WHAT IS NEEDED -
Use the neural network post below to answer these questions.
(a) How many classes does the input consist of, and how many samples does each class have?
(b) To what value does the code set mynet1.trainParam.epochs?
(c) In which row and column of the confusion matrix are the percentages that the poster asks about?
##### TEXT SHOWN #####
Analyzing results and output plots of neural network

17 views (last 30 days)
Hi,
I'm new to neural network and need help , my simple nnet input consists of 15 class , each class has 7 samples i.e 15x7 =105 column vector , each of them has 20 element.
[R,Q1] = size(P); % [20 105]
[SN,Q2] = size(T); % [15 105]
if Q1 ~= Q2
error('Training:invalidTrainingAndDesired', ...
'The number of input vectors and desired ouput do not match');
end
mynet1 = newff(P,T, [20 15], {'tansig' 'tansig' }, 'trainlm');
mynet1.trainParam.epochs = 5000;
mynet1.trainParam.goal = 0.01; %*mean(var(T'))/100 ;
mynet1.performFcn ='mse';
mynet1.trainParam.lr = 0.01;
mynet1.divideFcn = 'dividerand'; %# how to divide data
mynet1.divideParam.trainRatio = 70/100; %# training set
mynet1.divideParam.valRatio = 15/100; %# validation set
mynet1.divideParam.testRatio = 15/100; %# testing set
mynet1.trainParam.show = 100;
mynet1.trainparam.mc = 0.95;
[mynet1,tr,Y,E] = train(mynet1,P,T);
y = sim(mynet1,P);
plotconfusion(T,y);
output =sim(mynet1,P(:,24));
output
1- I want to understand and know about some plots that's generated by neural network like the following image of the regression plot , I think there is something wrong .. can I know that from this plot ? and why the data points shown in the plot are like that ? is it normal or what does that indicate to ?
2 - As for the confusion matrix that's also generated by the nnet , do the percentages calculated in the last row and last column show the recognition rate ? what else can show the recognition rate ?
##### RECORD EXCERPTS #####
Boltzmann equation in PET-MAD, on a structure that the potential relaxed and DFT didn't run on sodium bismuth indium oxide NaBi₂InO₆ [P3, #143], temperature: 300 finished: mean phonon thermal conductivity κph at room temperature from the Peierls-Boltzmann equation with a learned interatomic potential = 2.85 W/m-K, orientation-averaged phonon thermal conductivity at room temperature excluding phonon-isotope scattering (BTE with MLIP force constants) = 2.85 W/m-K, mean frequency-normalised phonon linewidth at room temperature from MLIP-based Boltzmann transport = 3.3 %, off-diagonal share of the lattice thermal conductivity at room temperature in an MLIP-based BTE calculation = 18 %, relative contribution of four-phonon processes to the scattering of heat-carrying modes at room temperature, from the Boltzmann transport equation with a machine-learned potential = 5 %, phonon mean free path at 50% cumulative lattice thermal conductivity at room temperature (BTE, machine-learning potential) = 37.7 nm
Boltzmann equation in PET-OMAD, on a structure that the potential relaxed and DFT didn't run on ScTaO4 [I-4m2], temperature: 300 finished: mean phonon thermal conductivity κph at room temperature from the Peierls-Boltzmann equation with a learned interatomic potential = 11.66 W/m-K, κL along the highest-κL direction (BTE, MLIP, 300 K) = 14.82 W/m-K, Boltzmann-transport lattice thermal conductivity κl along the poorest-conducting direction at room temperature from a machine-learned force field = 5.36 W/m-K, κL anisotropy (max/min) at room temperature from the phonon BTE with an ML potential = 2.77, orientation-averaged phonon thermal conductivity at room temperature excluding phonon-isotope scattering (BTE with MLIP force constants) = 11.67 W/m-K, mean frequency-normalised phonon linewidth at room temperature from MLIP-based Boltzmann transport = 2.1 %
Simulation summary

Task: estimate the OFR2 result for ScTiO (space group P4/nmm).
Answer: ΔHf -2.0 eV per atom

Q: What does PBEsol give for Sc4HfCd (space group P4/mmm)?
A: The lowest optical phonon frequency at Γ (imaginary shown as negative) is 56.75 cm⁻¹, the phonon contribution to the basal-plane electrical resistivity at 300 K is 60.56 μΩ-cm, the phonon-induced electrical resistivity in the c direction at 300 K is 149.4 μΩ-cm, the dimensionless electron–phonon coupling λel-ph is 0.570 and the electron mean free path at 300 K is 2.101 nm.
#####
##### RECORD EXCERPTS #####
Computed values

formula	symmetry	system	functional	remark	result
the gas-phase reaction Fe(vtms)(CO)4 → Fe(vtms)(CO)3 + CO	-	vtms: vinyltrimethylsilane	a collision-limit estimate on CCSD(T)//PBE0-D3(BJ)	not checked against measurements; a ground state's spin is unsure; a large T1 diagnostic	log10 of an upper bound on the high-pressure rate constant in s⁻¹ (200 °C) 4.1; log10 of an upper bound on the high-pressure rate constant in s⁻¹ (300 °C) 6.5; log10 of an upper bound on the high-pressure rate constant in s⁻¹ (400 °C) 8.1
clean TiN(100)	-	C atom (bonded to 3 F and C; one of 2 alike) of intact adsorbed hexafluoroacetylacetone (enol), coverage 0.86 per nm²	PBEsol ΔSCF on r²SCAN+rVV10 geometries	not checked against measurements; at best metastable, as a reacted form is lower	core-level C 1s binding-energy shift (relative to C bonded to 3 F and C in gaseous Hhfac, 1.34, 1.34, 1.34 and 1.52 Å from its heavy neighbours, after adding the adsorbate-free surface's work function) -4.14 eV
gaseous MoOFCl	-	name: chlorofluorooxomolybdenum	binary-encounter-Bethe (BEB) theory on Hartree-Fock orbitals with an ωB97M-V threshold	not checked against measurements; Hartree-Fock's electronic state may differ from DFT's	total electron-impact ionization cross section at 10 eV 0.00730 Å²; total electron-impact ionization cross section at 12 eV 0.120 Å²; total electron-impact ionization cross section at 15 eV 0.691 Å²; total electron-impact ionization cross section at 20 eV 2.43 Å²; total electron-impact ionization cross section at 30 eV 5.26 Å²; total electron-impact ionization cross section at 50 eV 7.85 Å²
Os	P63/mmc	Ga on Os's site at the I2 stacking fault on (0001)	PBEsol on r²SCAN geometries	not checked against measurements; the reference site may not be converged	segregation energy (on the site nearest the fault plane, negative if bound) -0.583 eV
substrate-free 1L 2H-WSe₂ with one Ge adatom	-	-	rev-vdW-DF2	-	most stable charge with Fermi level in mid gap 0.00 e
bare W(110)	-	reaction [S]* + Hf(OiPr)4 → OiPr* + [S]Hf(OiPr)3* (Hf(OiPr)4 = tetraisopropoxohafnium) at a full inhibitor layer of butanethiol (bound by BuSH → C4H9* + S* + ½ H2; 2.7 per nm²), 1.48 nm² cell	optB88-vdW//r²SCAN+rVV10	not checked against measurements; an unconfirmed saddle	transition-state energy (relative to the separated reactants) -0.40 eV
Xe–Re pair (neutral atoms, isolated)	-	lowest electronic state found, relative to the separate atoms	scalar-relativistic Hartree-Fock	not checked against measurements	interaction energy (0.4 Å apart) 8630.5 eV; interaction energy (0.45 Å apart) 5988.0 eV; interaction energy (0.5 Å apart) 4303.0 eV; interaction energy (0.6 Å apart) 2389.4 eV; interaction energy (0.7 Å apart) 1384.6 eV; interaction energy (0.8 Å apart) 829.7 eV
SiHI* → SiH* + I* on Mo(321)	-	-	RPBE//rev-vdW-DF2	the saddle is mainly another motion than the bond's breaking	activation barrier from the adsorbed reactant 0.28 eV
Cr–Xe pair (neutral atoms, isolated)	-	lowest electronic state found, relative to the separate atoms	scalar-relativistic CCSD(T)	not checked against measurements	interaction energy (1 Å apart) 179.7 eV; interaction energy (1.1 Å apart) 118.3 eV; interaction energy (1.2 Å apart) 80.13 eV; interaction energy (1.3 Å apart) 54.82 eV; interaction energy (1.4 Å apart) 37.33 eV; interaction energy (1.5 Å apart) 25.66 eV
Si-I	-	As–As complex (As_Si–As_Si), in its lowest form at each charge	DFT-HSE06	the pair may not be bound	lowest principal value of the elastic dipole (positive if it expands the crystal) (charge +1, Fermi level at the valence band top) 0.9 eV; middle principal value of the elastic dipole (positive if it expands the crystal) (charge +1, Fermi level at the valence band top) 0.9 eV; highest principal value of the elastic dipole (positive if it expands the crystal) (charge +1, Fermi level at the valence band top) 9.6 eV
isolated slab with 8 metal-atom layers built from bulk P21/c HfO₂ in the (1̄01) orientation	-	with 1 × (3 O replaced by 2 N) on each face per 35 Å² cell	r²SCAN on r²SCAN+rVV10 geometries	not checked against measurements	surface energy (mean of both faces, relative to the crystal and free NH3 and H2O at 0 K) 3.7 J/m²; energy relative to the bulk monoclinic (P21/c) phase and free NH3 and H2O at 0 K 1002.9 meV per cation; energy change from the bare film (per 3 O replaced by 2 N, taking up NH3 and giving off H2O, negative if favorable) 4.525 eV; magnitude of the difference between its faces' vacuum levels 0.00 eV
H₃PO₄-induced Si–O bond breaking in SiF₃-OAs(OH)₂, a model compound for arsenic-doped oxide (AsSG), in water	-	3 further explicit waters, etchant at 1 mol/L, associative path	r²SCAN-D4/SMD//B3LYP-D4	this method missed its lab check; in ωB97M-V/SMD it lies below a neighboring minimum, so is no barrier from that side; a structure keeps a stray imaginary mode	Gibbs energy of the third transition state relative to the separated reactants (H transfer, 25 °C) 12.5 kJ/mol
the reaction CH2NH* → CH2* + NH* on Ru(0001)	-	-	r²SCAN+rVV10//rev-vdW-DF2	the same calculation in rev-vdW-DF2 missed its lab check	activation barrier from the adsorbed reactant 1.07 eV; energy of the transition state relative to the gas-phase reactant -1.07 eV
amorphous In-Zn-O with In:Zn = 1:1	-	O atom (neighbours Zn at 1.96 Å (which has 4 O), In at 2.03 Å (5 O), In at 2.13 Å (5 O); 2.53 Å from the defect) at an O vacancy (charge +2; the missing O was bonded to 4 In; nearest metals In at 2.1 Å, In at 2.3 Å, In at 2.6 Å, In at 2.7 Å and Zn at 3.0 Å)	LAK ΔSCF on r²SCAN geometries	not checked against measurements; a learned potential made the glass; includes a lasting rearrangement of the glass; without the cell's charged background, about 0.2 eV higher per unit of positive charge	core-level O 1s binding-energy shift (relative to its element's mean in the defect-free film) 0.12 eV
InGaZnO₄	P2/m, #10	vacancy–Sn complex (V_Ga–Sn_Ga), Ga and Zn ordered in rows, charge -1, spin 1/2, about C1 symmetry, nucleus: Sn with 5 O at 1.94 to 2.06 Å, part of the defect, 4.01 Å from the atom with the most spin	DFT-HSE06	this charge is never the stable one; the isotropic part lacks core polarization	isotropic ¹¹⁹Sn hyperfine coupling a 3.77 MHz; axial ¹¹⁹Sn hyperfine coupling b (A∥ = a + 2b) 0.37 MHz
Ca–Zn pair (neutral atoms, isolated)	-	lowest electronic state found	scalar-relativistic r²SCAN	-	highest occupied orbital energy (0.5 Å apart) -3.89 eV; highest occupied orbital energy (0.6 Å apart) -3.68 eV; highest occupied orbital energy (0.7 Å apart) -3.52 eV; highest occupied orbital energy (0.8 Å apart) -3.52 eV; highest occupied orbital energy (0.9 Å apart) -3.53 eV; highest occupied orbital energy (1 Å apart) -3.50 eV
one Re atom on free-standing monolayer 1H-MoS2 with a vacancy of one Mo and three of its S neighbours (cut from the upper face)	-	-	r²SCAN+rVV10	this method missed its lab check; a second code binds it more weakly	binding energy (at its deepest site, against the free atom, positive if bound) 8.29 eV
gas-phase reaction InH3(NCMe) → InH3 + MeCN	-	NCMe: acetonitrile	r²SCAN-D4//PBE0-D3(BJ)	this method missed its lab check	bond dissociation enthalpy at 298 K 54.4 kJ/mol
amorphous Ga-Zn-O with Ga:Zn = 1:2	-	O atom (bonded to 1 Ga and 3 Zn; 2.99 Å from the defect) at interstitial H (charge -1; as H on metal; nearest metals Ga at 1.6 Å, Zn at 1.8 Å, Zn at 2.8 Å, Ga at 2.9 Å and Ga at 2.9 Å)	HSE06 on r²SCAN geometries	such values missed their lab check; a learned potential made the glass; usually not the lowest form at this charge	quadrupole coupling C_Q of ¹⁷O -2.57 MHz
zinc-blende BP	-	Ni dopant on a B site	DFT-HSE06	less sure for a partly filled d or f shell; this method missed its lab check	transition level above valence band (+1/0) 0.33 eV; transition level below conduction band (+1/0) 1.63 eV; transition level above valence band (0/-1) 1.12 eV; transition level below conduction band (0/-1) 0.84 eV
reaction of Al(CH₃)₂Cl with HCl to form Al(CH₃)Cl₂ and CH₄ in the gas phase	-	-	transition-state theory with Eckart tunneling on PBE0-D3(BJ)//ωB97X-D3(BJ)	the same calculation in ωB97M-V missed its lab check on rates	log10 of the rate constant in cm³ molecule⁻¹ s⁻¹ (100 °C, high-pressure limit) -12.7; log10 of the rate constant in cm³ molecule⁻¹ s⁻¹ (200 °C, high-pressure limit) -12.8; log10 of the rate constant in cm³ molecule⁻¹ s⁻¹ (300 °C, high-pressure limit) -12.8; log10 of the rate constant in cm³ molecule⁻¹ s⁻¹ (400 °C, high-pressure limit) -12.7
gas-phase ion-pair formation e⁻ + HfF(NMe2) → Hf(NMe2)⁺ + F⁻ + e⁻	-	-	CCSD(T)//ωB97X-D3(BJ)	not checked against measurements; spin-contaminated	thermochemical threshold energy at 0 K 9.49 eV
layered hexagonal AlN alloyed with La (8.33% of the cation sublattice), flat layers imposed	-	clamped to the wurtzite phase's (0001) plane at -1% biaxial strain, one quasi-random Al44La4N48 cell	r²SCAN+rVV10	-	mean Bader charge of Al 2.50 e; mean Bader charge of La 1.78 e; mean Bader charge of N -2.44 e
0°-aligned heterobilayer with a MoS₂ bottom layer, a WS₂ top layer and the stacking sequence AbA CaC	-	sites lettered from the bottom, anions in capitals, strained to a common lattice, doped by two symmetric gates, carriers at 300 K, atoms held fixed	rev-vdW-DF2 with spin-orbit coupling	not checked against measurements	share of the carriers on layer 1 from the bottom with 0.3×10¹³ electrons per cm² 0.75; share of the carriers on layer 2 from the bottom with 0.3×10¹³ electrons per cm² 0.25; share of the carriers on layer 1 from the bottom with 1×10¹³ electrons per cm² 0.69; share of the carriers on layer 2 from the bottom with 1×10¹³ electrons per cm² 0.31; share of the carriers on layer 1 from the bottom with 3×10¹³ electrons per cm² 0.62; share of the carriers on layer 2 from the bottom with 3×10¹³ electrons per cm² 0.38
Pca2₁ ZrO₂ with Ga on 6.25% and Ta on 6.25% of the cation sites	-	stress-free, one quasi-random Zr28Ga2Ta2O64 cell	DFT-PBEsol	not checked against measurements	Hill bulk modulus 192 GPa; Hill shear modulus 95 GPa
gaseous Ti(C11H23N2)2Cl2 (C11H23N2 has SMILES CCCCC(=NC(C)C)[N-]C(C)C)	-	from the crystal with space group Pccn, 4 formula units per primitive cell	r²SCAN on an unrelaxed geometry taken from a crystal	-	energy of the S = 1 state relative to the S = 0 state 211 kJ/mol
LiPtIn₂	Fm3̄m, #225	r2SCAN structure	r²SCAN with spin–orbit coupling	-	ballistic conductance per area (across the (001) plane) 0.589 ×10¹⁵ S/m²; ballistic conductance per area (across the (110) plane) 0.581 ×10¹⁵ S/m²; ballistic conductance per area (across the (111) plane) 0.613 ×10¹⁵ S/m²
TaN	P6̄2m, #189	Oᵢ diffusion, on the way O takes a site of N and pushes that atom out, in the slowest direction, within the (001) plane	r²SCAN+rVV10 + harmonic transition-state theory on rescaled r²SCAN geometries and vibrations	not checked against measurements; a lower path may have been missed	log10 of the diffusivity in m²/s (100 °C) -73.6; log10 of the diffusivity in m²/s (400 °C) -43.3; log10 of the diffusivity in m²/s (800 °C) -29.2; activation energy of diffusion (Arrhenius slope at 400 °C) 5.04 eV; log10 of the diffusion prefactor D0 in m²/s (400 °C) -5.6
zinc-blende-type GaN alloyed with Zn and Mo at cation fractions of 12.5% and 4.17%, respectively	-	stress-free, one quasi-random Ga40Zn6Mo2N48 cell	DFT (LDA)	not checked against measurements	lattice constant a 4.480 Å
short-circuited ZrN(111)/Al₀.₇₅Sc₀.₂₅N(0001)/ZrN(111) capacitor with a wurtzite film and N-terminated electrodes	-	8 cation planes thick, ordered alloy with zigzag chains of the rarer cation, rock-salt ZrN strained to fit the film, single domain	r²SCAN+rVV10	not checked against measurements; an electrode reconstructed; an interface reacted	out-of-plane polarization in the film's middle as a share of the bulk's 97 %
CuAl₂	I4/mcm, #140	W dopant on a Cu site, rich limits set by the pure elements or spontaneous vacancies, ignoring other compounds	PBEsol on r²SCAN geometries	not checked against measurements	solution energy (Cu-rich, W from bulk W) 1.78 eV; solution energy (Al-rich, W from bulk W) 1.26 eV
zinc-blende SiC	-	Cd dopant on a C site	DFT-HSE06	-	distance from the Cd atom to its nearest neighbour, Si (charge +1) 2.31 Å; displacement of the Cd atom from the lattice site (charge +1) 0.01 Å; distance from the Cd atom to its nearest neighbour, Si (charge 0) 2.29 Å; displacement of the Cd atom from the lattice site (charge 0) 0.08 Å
#####
##### RECORD EXCERPTS #####
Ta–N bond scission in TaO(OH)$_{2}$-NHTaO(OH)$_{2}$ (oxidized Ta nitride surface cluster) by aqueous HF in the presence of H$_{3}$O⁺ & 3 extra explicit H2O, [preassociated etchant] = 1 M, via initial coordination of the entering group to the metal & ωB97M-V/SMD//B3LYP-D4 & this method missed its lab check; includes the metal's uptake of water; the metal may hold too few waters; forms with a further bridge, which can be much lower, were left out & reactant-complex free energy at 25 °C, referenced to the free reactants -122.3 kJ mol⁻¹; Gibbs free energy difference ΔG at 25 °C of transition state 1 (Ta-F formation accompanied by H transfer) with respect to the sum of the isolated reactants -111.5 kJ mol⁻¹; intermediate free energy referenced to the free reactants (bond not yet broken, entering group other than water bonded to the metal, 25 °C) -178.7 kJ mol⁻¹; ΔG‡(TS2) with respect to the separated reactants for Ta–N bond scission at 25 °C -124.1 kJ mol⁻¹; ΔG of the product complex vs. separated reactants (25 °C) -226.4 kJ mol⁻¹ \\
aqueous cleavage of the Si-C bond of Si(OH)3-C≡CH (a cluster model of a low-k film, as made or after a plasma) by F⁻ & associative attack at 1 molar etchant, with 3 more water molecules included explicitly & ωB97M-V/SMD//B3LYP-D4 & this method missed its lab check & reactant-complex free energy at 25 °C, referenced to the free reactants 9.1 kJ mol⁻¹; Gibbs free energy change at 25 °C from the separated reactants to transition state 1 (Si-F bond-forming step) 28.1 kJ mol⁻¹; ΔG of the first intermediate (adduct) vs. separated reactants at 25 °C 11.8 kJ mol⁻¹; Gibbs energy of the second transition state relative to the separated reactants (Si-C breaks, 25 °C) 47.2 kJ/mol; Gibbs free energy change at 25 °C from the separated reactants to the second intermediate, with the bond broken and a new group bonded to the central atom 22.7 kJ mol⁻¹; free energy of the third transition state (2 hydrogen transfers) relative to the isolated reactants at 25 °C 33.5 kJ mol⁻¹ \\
#####
FINISHED TASK -
(a) 15 classes, with 7 samples each
(b) 5000
(c) The last row and the last column